Overall, our view is that the Forum’s proposals do not, in their present form, merit translation into law and should be left for the moment for the audit profession to develop further.
Capital maintenance (section 4.8)
The White Paper proposes a number of changes to the capital maintenance rules for private companies, on the basis that such rules are largely irrelevant to the vast majority of private companies. There is no commitment, however, to making what we would regard as a further useful reform, which would be to revise the rules which apply to distributions by private companies. The current Second Directive rules on distributions, which are currently in the process of being reviewed at EU level with a view to replacing them with a solvency-based test rather than a test based on asset values and accumulated realised accounting profits, need not apply to private companies. Notwithstanding the CLR’s previous recommendation that any reform for private companies should proceed in tandem with reform for public companies, it would still be feasible to reform the law as it applies to UK private companies in isolation from any EU initiative in this area. Making private company distributions subject to a solvency test, supported by a directors’ declaration of solvency, rather than making them subject to the complex technical rules designed for public companies, would be consistent with the Think Small First approach adopted by the Department. It would also help to address the issue, now recognised by the European Commission and the EU Accounting Regulatory Committee, of the potential effects of IFRS on companies’ ability to pay dividends to shareholders.
Information on the public record (section 4.9)
We welcome the commitment in the White Paper to introduce new powers to combat the filing of false and misleading information at Companies House. It is being proposed, inter alia, that Companies House be given a new power to seek the removal of inaccurate and misleading information and that it become a criminal offence to file information which is misleading, false or deceptive in a material particular. We consider these could prove to be useful measures to address what is, increasingly, an area of concern to accountants and businesses, namely the ease with which information on the public record at Companies House can be manipulated for fraudulent purposes. The weak link which currently encourages fraudsters is, however, that before Companies House can be in a position to take action in a particular case, it needs to be aware of the false information which has been filed.
Given the number of companies and LLPs on the register, and the amount of information which they all have to file with Companies House, it is evident that policing all the changes to the public record would be an immensely difficult task. We are aware that Companies House is aware of our concerns and is investigating the feasibility of instituting new controls, perhaps exploiting new possibilities offered by electronic filing techniques. But securing the integrity of the information on the public record will almost certainly depend on additional action, not just by Companies House but by companies themselves, as well as on changes to the law.
Presentation of accounting rules (section 4.10)
We consider that the approach adopted in Part G of the draft clauses, of presenting the statutory rules on company accounting for small companies separately from the rules for other companies, is likely to be helpful to the vast majority of companies that will qualify as ‘small’. The proposal to supplement the basic rules with a dedicated schedule of rules on form and content is likely to be similarly helpful. Our only reservation about the terms of Part G is that some of its provisions, viz the rules in chapters 2 and 3 on accounting records and the company’s financial year, are not exclusive to small companies and it is arguably misleading to users to state explicitly that these rules apply to ‘small companies’ (with the suggestion that they apply to those companies only. If this were seen as a problem, an alternative approach to the presentation of the accounting rules might be to start off with a section containing rules which are uniform for all companies and then proceed to deal, in Part G and its equivalent sections, with those rules which are exclusive to small companies and other companies.

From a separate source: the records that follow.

Machine-learning estimates for materials that may not exist.

compound, method, electron barrier [eV]
CoAl(110) on YAlO3(100) (orthorhombic perovskite structure), ML-r2SCAN+rVV10 with HSE06 band edges, 3.23
interface between Bi(0001) and LaGaO₃(120) (orthorhombic perovskite structure), ML-r2SCAN+rVV10 with HSE06 band edges, 2.37
interface between La(111) and SrO-terminated SrTiO₃(001) (cubic perovskite structure), ML-r2SCAN+rVV10 with HSE06 band edges, 0.05
interface between CoAl(110) and AlF₃(11−20) (rhombohedral trifluoride structure), ML-r2SCAN+rVV10 with HSE06 band edges, 2.31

{"formula": "interface of lead metagermanate with sodium antimonate (substrate: NaNbO₃(001))", "xc": "an ML model of a dielectric-dependent hybrid + spin-orbit coupling", "remark": "this method failed a lab check", "hole barrier from the first layer into the second [eV]": 1.75}
{"formula": "Au(001) on BaO(001) (rock salt structure)", "xc": "ML-r2SCAN+rVV10 with HSE06 band edges", "electron barrier [eV]": 2.30}
{"formula": "Pm-3m Ni3Ge(110) on R-3m CdCl2(0001)", "xc": "ML-r2SCAN+rVV10 with HSE06 band edges", "remark": "this method failed a lab check", "electron barrier [eV]": 0.32}
{"formula": "BiGeSe4", "sg": "P21/c", "xc": "ML-r2SCAN+rVV10", "bulk modulus [GPa]": 23.1}
{"formula": "C", "sg": "R-3m", "case": "dilute N solute on C's site", "xc": "ML-r2SCAN+rVV10", "heat of solution from its element [eV]": 0.78}
{"formula": "BL VFeSe₄", "xc": "ML-r2SCAN+rVV10", "remark": "this method failed a lab check", "work of separation [J/m²]": 0.369}
{"formula": "LiTi(CN₂)₂(001) surface", "sg": "Pbcn", "xc": "ML-DFT (r2SCAN)", "work function [eV]": 4.38}
{"formula": "TlAl4", "sg": "I4/mmm", "xc": "ML-DFT (r2SCAN)", "estimated band gap [eV]": 0.00}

O₇Pa₂Sc₆Se₇ in No. 1 was studied in ML-r2SCAN meta-GGA, where its binding energy of the hole polaron equals 69 meV.
Bi₃HfIn₂ in No. 164 was studied in ML-r2SCAN+rVV10, where its position of the reflectivity dip equals 491 nm.
Na on Li's site in NaLiMoS3 in Cmcm (in the growth that favours it most) was studied in ML-r2SCAN with HSE06 band edges (remark: further charges may be stable), where its formation energy at the VBM for charge state +2 equals 0.75 eV.
Within ML-r2SCAN meta-GGA, EuFe₅Zr₄ in No. 60 is found to have a magnetization M of 0.391 μ_B/atom.
RuV₂W₂ in No. 12 was studied in ML-r2SCAN meta-GGA, where its stiffness matrix element C13 equals 196 GPa.
Within ML-r2SCAN meta-GGA, AuHgPd₂ in No. 139 is found to have a vl of 3.62 km s⁻¹.
Ag₃Al₄Ga₂ in No. 164 was studied in ML-r2SCAN meta-GGA, where its stiffness matrix element C12 equals 74 GPa.
Within ML-r2SCAN+rVV10 shifted to the HSE06 gap, Ba₂Br₂O₂Zn in No. 12 is found to have an optical constant n at 589 nm of 1.89.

formula	method	remark	gate threshold voltage shift [V]
amorphous SiO₂/HfO₂ with a mixed-oxide dipole layer (50% Lu, 50% Nb)	ML-DFT-r2SCAN	a learned potential made the glass; this method failed a lab check; the HfO2 is largely crystalline	-0.07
Q: What does ML-r2SCAN meta-GGA give for CoGe2S4 (C2)?
A: The estimated band gap is 0.83 eV.

Q: What does ML-r2SCAN meta-GGA give for Ni4Al2SnSi (P1)?
A: The estimated band gap is 0.00 eV.

Q: What does ML-r2SCAN meta-GGA give for BiCoLa4Sn (Cmcm)?
A: The estimated band gap is 0.00 eV.

Task: estimate the ML-r2SCAN meta-GGA result for Bi3Co3Mn3Np6Te8 (R3m).
Answer: estimated band gap 0.00 eV

Q: What does ML-r2SCAN meta-GGA give for Pd9PtSn2 (P4/mmm)?
A: The estimated band gap is 0.00 eV.

Task: estimate the ML-r²SCANh result for CuNSeS (I212121).
Answer: estimated band gap 1.34 eV

Q: What does ML-r²SCAN+rVV10 give for GeW2S6 (C2/m)?
A: The estimated band gap is 0.00 eV.

Q: What does ML-r2SCAN meta-GGA give for F3NaO5PbTa2 (P21/c)?
A: The estimated band gap is 4.08 eV.

Task: estimate the ML-r²SCAN+rVV10 result for Ba4O6Pt (R-3c).
Answer: estimated band gap 2.29 eV

Task: estimate the ML-r²SCAN+rVV10 result for Ba2CuNa3Se4 (R3m).
Answer: estimated band gap 1.63 eV

Task: estimate the ML-r²SCAN+U result for CdO16Sr3Tl8 (P-4m2).
Answer: estimated band gap 0.32 eV

Task: estimate the ML-r²SCAN+rVV10 result for Pu2Rb2S6Zr (C2/m).
Answer: estimated band gap 0.64 eV

Task: estimate the ML-r2SCAN meta-GGA result for La2N2Nb (C2/m).
Answer: estimated band gap 0.00 eV

Q: What does ML-r²SCAN+rVV10 give for Cl2Se2Zr (C2/m)?
A: The estimated band gap is 1.13 eV.

Q: What does ML-r²SCAN+rVV10 give for Ca2F12Mg3O4SSr2 (P-4m2)?
A: The estimated band gap is 6.59 eV.

Q: What does ML-r2SCAN meta-GGA give for CdGd12Hg2Rh3 (P4/mmm)?
A: The estimated band gap is 0.00 eV.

According to ML-r2SCAN+rVV10, Sc3NbP2S6O6 (P2221, no. 17) has a vibrational contribution to the free energy at 50 K of 66 meV atom⁻¹. At the ML-r2SCAN level, Sr3Sc3Ag2Te9Au (C2/m, no. 12) shows a r2SCAN-calculated gap in the absence of spin-orbit effects of 0.5 eV. According to ML-r2SCAN, Zn3Pd2Pt3 (Cmcm, no. 63) has a density of states at the Fermi level with spin-orbit coupling of 0.39 per eV per atom. According to ML-r2SCAN+rVV10, As3SbTe3 (R-3) has an estimated minimum direct band gap with spin-orbit coupling of 0.5 eV. At the ML-r2SCAN level, Rh5Al2SiB2 (P4/mbm) shows a Fermi-level density of states of 0.23 per eV per atom. According to ML-r2SCAN, Cu2RuO3 (C2/m, no. 12) has a density of 6.6 g/cc. According to ML-r2SCAN, Tc(TeO3)2 (Pa-3, no. 205) has a modulus of hydrostatic compression of 42 GPa. According to ML-r2SCAN+rVV10, CaPdC2 (P1) has a total magnetic moment per atom of 0.00 μ_B/atom.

Output of a DFT surrogate for materials that may not exist (not simulated directly)

Task: estimate the ML-DFT (r2SCAN) result for the (100) surface plane of Ag2 Ba1 Se4 Sn1 [Ama2, #40].
Answer: E_vac − E_VBM 4.45 eV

Approximate values from a learned model (not simulated directly)

1. C12H34B12Mg4 in P-1: ML-r²SCAN+rVV10 hole mass 7.5 m_e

Adopting the same approach as has been adopted in Part G for all other categories of company – large private companies, public companies and listed public companies – would involve a very high degree of duplication. It should be feasible to devise a basic set of rules for these three categories of company – or at least for large private companies and unlisted public companies - with separate provisions setting out applicable exemptions and additional requirements for the specified categories of company.
On a point of detail, we query the reference, in section G16, to the need for financial reporting by companies within the same group to be carried out using ‘the same financial reporting framework’. This term, not currently used in company law, needs to be defined separately.
With regard to the proposal to retain the option for companies to file abbreviated accounts on the public record (albeit with a new requirement to disclose details of turnover), we accept that this may be welcomed by many small companies. We would point out, though, that preparing abbreviated accounts represents an additional expense for the companies concerned and thus the proposal should not be seen as in any way a de-regulatory measure. We would also point out, in cross-reference to the Department’s simultaneous consultation on extending the range of companies which may use the summary financial statement, that the small company reporting regime risks becoming, if anything, more rather than less complicated to users.
Disclosures in the directors’ report (section 4.10)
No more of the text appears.